- A project with Lea Berrang-Ford, Priestley Chair in Climate and Health, Sustainability Research Institute (SRI) and Department for International development (DfID) looking at the mapping between topics and locations of research papers.
- Duration: 2 weeks
- CEMAC Output – To create an interactive web interface to visualise existing natural language processing work.
- Project URL: https://cemac.github.io/DIFID/ui/
As part of the DfID project papers are fed into a Natural Language Processing (NLP) algorithm to generate a set of weighted topics. Plotting these as a graph we can see that topics tend to be grouped in a scale-free graph structure.
The live site is here: https://apsis.mcc-berlin.net/climate-health/
Using a dimensionality reduction algorithm (t-SNE), it is possible to achieve much the same result, displaying like-papers together.

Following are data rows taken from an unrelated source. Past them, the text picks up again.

Output of a DFT surrogate for possibly hypothetical materials (not first-principles results).

[ML-r2SCAN+rVV10 with HSE06 band edges] SiGe(110)/Ag2O(100) stack: CBM of SiGe relative to Ag2O = 0.8 eV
Properties predicted by machine learning for real and hypothetical materials.

Compound; Symmetry; Method; Result
Rb4Gd4Be3ZnTe3Se9; No. 4; ML-HSE; high-frequency dielectric constant ε_∞ 5.30
TlGa12B3N16; P3m1; ML-HSE; high-frequency dielectric constant ε_∞ 5.36
barium beryllium nitride (BaBe5N4); No. 82; ML-r²SCAN; ε_∞ (r2SCAN) 5.19
cadmium aluminum chromium sulfide (CdAlCr4S8); No. 44; ML-r2SCAN and HSE06; high-frequency dielectric constant ε_∞ 7.31
rubidium erbium oxide (RbErO2); No. 122; ML-PBE0; high-frequency dielectric constant ε_∞ 2.75
Mg4Zn5Cu6Ge5S20; No. 2; ML-r²SCAN; high-frequency dielectric constant ε_∞ 6.72
BaSr2Ca6Zn3As8; No. 36; ML-r²SCAN; ε_∞ (r2SCAN) 8.9
ordered InSb0.5P0.5; No. 61; ML-HSE; high-frequency dielectric constant ε_∞ 11.8
ordered Sr2.5Ca0.5CuNiF10; No. 2; ML-r2SCAN and HSE06; high-frequency dielectric constant ε_∞ 2.22
Sr3CoSb2O9; No. 194; ML-HSE; high-frequency dielectric constant ε_∞ 3.63
LaSeCl; No. 194; ML-r²SCAN; high-frequency dielectric constant ε_∞ 5.41
sodium silver bromide (NaAgBr4); No. 14; ML-r²SCAN; ε_∞ (r2SCAN) 6.64
vanadomalayaite (CaVSiO5); -; ML-HSE; high-frequency dielectric constant ε_∞ 4.16
Li5Cd2AlP4; I-42m; ML-r²SCAN; ε_∞ (r2SCAN) 7.79
Ba3Tl6H8O4; I4/m; ML-r2SCAN and HSE06; high-frequency dielectric constant ε_∞ 6.12
Th15SiO32; No. 1; ML-r²SCAN; ε_∞ (r2SCAN) 4.32
MgCN2; No. 166; ML-r²SCAN; ε_∞ (r2SCAN) 3.20
BeGeO3; No. 72; ML-r²SCAN; ε_∞ (r2SCAN) 2.91
Zn2TeO4; No. 227; ML-HSE; high-frequency dielectric constant ε_∞ 4.46
potassium zinc telluride (K2Zn3Te4); No. 1; ML-r²SCAN; high-frequency dielectric constant ε_∞ 5.85
FeP2O7; No. 84; ML-HSE06, on the structure from r2SCAN+U; high-frequency dielectric constant ε_∞ 3.79
MgZn2TeO6; No. 176; ML-r²SCAN; ε_∞ (r2SCAN) 3.56
MgMnGeO4; No. 62; ML-HSE; high-frequency dielectric constant ε_∞ 3.18
K2BaLiW2O9; No. 12; ML-HSE; high-frequency dielectric constant ε_∞ 3.60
Machine-learning estimates for real and hypothetical materials:

ML-r²SCAN+rVV10 with HSE06 band edges gives Pt3Sn(111) on SnO2(101) (rutile structure) an n-type SBH of 0.33 eV.
ML-r2SCAN predicts that the (111) surface of ScCoCuIn (F-43m) has a workfunction of 3.50 eV.
ML-r²SCAN+rVV10 predicts that niobium dissolved at low concentration in rhombohedral Sb (R3̄m) has an E_sol relative to the pure solute element of 1.64 eV.
ML-r2SCAN predicts that tetragonal NaAgAs (P4/m) has an estimated bandgap of 0.00 eV.
ML-r²SCAN+rVV10 with HSE06 band edges gives the orthorhombic CaBr₂(100)/trigonal HfS₂(0001) interface a VBO (CaBr₂ relative to HfS₂) of -1.37 eV.
ML-r2SCAN predicts that cubic VMnSi₂(331) (Fm3̄m) has a workfunction of 4.48 eV.
ML-HSE06 gives non-crystalline Sb₁₁Si₃₁Te₅₈ (remark: a learned potential made the glass) an estimated band gap excluding tail states of 1.71 eV.
ML-r2SCAN predicts that MgSc6Si2Se14 (P3) has a bulk modulus K of 54 GPa.
ML-r2SCAN gives V2Ga5 on AlGaN2(10-10) a specific interfacial energy of 1.78 J m-2.
ML-r²SCAN+rVV10 gives Al₃Sc(111) on X2 oxyorthosilicate-type Y₂SiO₅(001) (remark: this method failed a lab check) a work of interfacial separation per unit area of 1.08 J m-2.
ML-r²SCAN+rVV10 predicts that the Pt(100)/1L SnO junction has an unrelaxed W_sep of 2.82 J m-2.
ML-r2SCAN gives tetragonal NiInGe (I4₁/acd) an E_form of -0.13 eV atom⁻¹.
ML-r2SCAN predicts that tetragonal ZnAl₂S₄ (I4̄) has an ε_inf of 4.70.
ML-r²SCAN+rVV10 with HSE06 band edges predicts that the trigonal SrMg₂Sb₂(101̄1)/tetragonal AgAlSe₂(110) interface has a VBO (SrMg₂Sb₂ relative to AgAlSe₂) of 1.25 eV.
ML-r2SCAN gives hexagonal Pd₁₃Be₃Ge₂(112̄0) (P6̄m2) a workfunction of 4.64 eV.
ML-r2SCAN predicts that cubic Ta₆PtGa (Pm3̄) has an E_form of -0.30 eV atom⁻¹.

AgZn₃Al₄Ti₄Sc₃ (#5) was studied in ML-r2SCAN, where its elastic modulus c66 equals 74.5 GPa.
PdMgAu₂O₆ (#14) was studied in ML-r2SCAN, where its elastic modulus c66 equals 68.5 GPa.
MgCd₂N₂ (#15) was studied in ML-r2SCAN, where its elastic modulus c66 equals 38.7 GPa.
Y2Pd2Ag3 (C2/m) was studied in ML-r2SCAN, where its elastic modulus c66 equals 37.2 GPa.
Ru₅Hf₄Ca (#123) was studied in ML-r2SCAN, where its elastic modulus c66 equals 71.5 GPa.
CoNdOS₂ (#12) was studied in ML-r2SCAN, where its elastic modulus c66 equals 66.4 GPa.
Au₄RbCs₄ (#87) was studied in ML-r2SCAN, where its elastic modulus c66 equals 6.2 GPa.
Within ML-r2SCAN, Pd₂Rh₃Ti₄ (#12) is found to have an elastic modulus c66 of 78.3 GPa.
KPSe₂S (#71) was studied in ML-r2SCAN+rVV10, where its elastic modulus c66 equals 5.1 GPa.
Within ML-r2SCAN, Zr2PdPt3Ge4 (P-4m2) is found to have an elastic modulus c66 of 53.2 GPa.
Si₄Ni₁₀Au₇ (#20) was studied in ML-r2SCAN, where its elastic modulus c66 equals 55.4 GPa.
Within ML-r2SCAN+U, Ni₃O₂F₄ (#14) is found to have an elastic modulus c66 of 66.4 GPa.
Within ML-r2SCAN, Ga₂HoSi₂ (#139) is found to have an elastic modulus c66 of 38.1 GPa.
Within ML-r2SCAN, Fe₂CuCsSe₄ (#3) is found to have an elastic modulus c66 of 13.5 GPa.
C₃₀H₂₂Cl₄CuN₈O₄ (#2) was studied in ML-r2SCAN+rVV10, where its elastic modulus c66 equals 7.5 GPa.
Within ML-r2SCAN, InCo₂Sr (#59) is found to have an elastic modulus c66 of 39.7 GPa.
Within ML-r2SCAN, Ra₂Sb₂O₇ (#74) is found to have an elastic modulus c66 of 76.8 GPa.
MgCa₂O₃ (#63) was studied in ML-r2SCAN+rVV10, where its elastic modulus c66 equals 49.0 GPa.
Within ML-r2SCAN+U, TiVO4 (P-1) is found to have an elastic modulus c66 of 79.7 GPa.
Within ML-r2SCAN, AuRhCa₂ (#11) is found to have an elastic modulus c66 of 29.5 GPa.
Within ML-r2SCAN, PtAu5 (P4/mmm) is found to have an elastic modulus c66 of 23.6 GPa.
Zn₂PtSc (#59) was studied in ML-r2SCAN, where its elastic modulus c66 equals 47.7 GPa.
Fe₆Zn₁₀Mn₉P₂₀ (#12) was studied in ML-r2SCAN, where its elastic modulus c66 equals 61.2 GPa.
WCuCa₃O₆ (#15) was studied in ML-r2SCAN, where its elastic modulus c66 equals 44.9 GPa.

Estimates from a network trained on simulations for known or invented materials:

| Crystal | Space group | Functional | Result |
|---|---|---|---|
| Rb2La2CeO6 | C2/m | ML-r2SCANh | enthalpy of formation -3.09 eV atom⁻¹ |
| CoMnAl2O6 | P-1 | ML-r2SCAN+U | shear modulus μ 104 GPa |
According to ML-DFT (r2SCAN), CaFe7Si2Pd7 in P-3m1, No. 164 has a universal anisotropy index (5G_V/GR + KV/KR − 6) of 2.10.
At the ML-r²SCAN+U level, ZnCoMn3O8 in C2/m, No. 12 shows a m*_DOS,h of 2.29 m_0.
At the ML-DFT (r2SCAN) level, YCrSiO5 in C2/c, No. 15 shows an electron effective mass mn* (density of states) of 3.7 m_0.
At the ML-DFT (r2SCAN) level, Mn4GaGeC2 in P-6m2, No. 187 shows an imaginary part of the dielectric function at 633 nm of 26.0.
At the ML-DFT (r2SCAN) level, Sc3Ti2VAgN2 in R-3, No. 148 shows an ε2^inter(1.25 eV) of 25.8.
According to ML-r²SCAN+rVV10 shifted to the HSE06 gap, MgTeS3 in P63, No. 173 has a no(589 nm) of 3.11.
According to ML-DFT (r2SCAN), La3ThSc3Co in Pmmm has a mean sound velocity vm of 2.10 km/s.
According to ML-r²SCAN+rVV10, Ba5Cd2Sn4BiC2 in P-3m1, No. 164 has a reflectance at 633 nm of 43.2 %.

Approximate values from a learned model.

[ML-r2SCAN+rVV10 with HSE06 band edges] 1L-BiOI/CoSi2(111) interface (remark: this method failed a lab check): Φ_Bn = 0.06 eV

Task: estimate the ML-r2SCAN+rVV10 with HSE06 band edges result for Zr on Sb's site in Ca5Ga2Sb6 (Pbam) (in the growth that favours it most) (remark: further charges may be stable).
Answer: formation energy with Fermi level in mid gap 2.38 eV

This is shown as part of the DfID app at the link above.
Within this we can also display items geographically.
The CEMAC role was to provide guidance and produce an interactive app with the following criteria:
- Visualise the global positions of each paper and study location
- Visualise the dimensionality reduced grouping of items
- Interactive zoom, item identification and filtering
- Selecting individual continents
- Filtering using a hierarchical topic tree
- Slider to isolate items with only strong relationships to a topic
- Linking data points to a download link for each paper
- Fuzzy matching for relevant papers
- Intuitive non-obfuscated region identification (using the t-SNE dataset)
- Using data within the format provided (no pre-processing)
- Potential scalability – the visualisation needs to still be responsive with millions of data points.